With placement problems even pointed up by officials, it neverthless takes Anthony Watts to highlight the significant influence of heat island effect. One airport site he examined yielded temperatures higher than a nearby desert location.

But other researchers have also pointed out significant instrument inaccuracies, with one report of a "self-heating error" regarded as "quite serious" as it could "make [the] temperature 0.5°C higher". Yet another official researcher suggested that ASOS could routinely deliver temperatures higher than previous equipment. This gelled with another study, which also demonstrated that the air temperature error varied greatly depending on wind speed and shield type, ranging from +5° to nearly +20°C at the lowest wind speeds.

The multiple-plate radiation shields (illustrated below right) of the type used with the ASOS equipment usually had air temperature errors of about 0.5°–1°C but they sometimes reached nearly 2.0°C during the daytime. Furthermore, a change from one type of shield to another, the researchers observed, caused systematic changes in the air temperature biases. And, to complicate the issue further, the errors can differ according to the surfaces on which the equipment is placed.

These errors are known in the jargon as "inhomogeneities". Dataset compilers have developed statistical methods to identify and account for the changes, as a result of which adjusted figures are claimed to show trends and variability in climate and not the presence of non-climatic bias. However, even NOAA researchers admit that "traditional" inhomogeneity detection schemes have a limited ability to detect discontinuities that have occurred in ASOS station commissioning.

Although new statistical techniques are being developed to remove these "inhomogeneities", as the gap between the raw data and the final product becomes greater and greater. This in turn opens the way for other biases and inaccuracies.

When there is no direct relationship between the raw data and the end product, trust in the good faith of the researchers becomes absolutely essential.
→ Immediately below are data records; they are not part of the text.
Mg 4.298 4.306 -23.813
Ga 8.631 4.315 -23.769
Mg 12.953 4.3 -23.796
Ga 4.312 8.626 -23.846
Be 8.628 8.631 -23.801
Te 2.089 8.543 -22.352
Te 6.543 8.707 -22.353
Te 2.23 -0.092 -22.322
Te 10.655 -0.083 -22.344
Te 6.604 0.079 -22.346
Te 15.033 0.086 -22.327
Te 6.559 4.215 -22.166
Te 2.063 4.429 -22.183
Te 10.694 4.432 -22.158
Te 2.04 13.032 -22.191
Ga 6.522 -2.123 -20.879
Ga 2.195 2.087 -20.943
Ga 10.733 2.121 -20.879
Ga -2.112 6.503 -20.891
Ga 6.53 6.508 -20.858
Ga 2.107 10.761 -20.89
Te 12.843 -2.274 -19.476
Te 4.226 -2.218 -19.548
Te 8.742 -2.066 -19.461
Te -0.068 2.045 -19.542
Te 8.512 2.067 -19.462
Te 13.028 2.218 -19.547
Te 4.412 2.274 -19.475
Te 4.278 6.421 -19.465
Te 0.122 6.584 -19.488
Te 8.756 6.583 -19.451
Te -0.129 10.681 -19.489
Te 4.352 10.875 -19.487
Ga 4.311 -4.274 -17.878
Mg 4.31 0.012 -17.88
Ga 8.628 0.001 -17.851
Mg 12.948 -0.013 -17.88
Mg 0.022 4.288 -17.911
Ga 12.948 4.275 -17.88
Ga -0.001 8.632 -17.854
Mg -0.025 12.975 -17.91
Mg 8.62 -4.321 -17.827
Ga 12.904 -4.322 -17.825
Ga 4.354 4.323 -17.825
Mg 8.638 4.32 -17.827
Mg -4.341 8.605 -17.804
Mg 4.341 8.657 -17.804
Te 2.048 0.139 -16.257
Te 10.844 -4.422 -16.155
Te 6.363 -4.211 -16.226
Te 6.559 -0.129 -16.243
Te 10.698 0.126 -16.244
Te 10.896 4.205 -16.228
Te 2.232 4.266 -16.222
Te -2.21 4.361 -16.248
Te 6.414 4.42 -16.157
Te -2.051 8.487 -16.221
Te 6.578 8.553 -16.172
Te 2.05 8.772 -16.223
Ga 2.119 -2.099 -14.867
Ga 6.545 -6.438 -14.778
Ga 10.745 -2.109 -14.845
Ga 6.512 2.108 -14.846
Ga 10.715 6.434 -14.78
Ga 2.122 6.526 -14.837
Ga -2.126 10.735 -14.838
Te 4.213 2.07 -13.552
Te 4.394 -2.068 -13.537
Te -4.215 6.564 -13.527
Te 4.376 6.597 -13.514
Te 8.703 -6.416 -13.372
Te 8.56 -2.023 -13.355
Te 8.696 2.024 -13.353
Te 8.555 6.415 -13.378
Te -0.077 6.543 -13.35
Te 0.058 2.085 -13.348
Ga 8.643 -4.281 -11.942
Ga 4.315 0.009 -11.941
Be 8.628 0 -11.901
Mg -4.326 4.331 -11.891
Ga -0.006 4.318 -11.861
Mg 4.328 4.326 -11.908
Ga 8.614 4.284 -11.943
Te 2.086 -0.077 -10.446
Te 6.538 0.09 -10.447
Te 6.588 -4.403 -10.283
Te -2.07 4.196 -10.251
Te 6.562 4.201 -10.278
Te 2.068 4.413 -10.26
Ga 2.098 2.122 -8.951
Ga 6.429 6.543 -9.037
Te 4.273 -2.242 -7.583
Te 4.348 2.212 -7.557
Te -0.13 2.048 -7.545
Ga -0.001 -0.001 -5.891
Te 2.052 0.074 -4.267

And it was this, already shaky, that was destroyed with "Climategate".

But the doubt is by no means confined to the activists. A narrative produced by the University of Wyoming notes that in its home state, because it is mostly rural with minimal contamination of its climate record, temperature and precipitation trends during the past 70 years have shown only the weakest indication of change.

As to whether the US Climate Reference Network has experienced any significant climate changes, the narrator observes gently (perhaps with some irony, that "these high quality weather stations" are located so that the effects of urbanization or other land-use changes in the vicinity of these stations are held to a minimum.

"However," he adds, "this has not always been successfully achieved." Some of these stations have been relocated over time and a correction factor to tie both locations to a similar climatology "may have been incomplete."

As we noted earlier, however, climate researchers are basing their predictions of doom not on gross observable changes but on minuscule differences in temperature amounting to a fraction of one degree, to the accuracy of two places of decimals.

Of the situation in the US – one of the best and most comprehensive in the world – we see errors of the order of several magnitudes greater than the differences the researchers purport to be able to measure. And that is without factoring in the rest of the world, huge gaps in data and massive discontinuities in the historical record.

In what is acknowledged to be a chaotic system, there is, as one commentator observes, a situation where the precision exceeds the accuracy – this is false precision.

Where the activists are clamouring to keep the supposed rise in global temperature to below 2°C, it must be highly questionable whether the monitoring system is actually capable of detecting a change that small. The climate figures are a sick joke.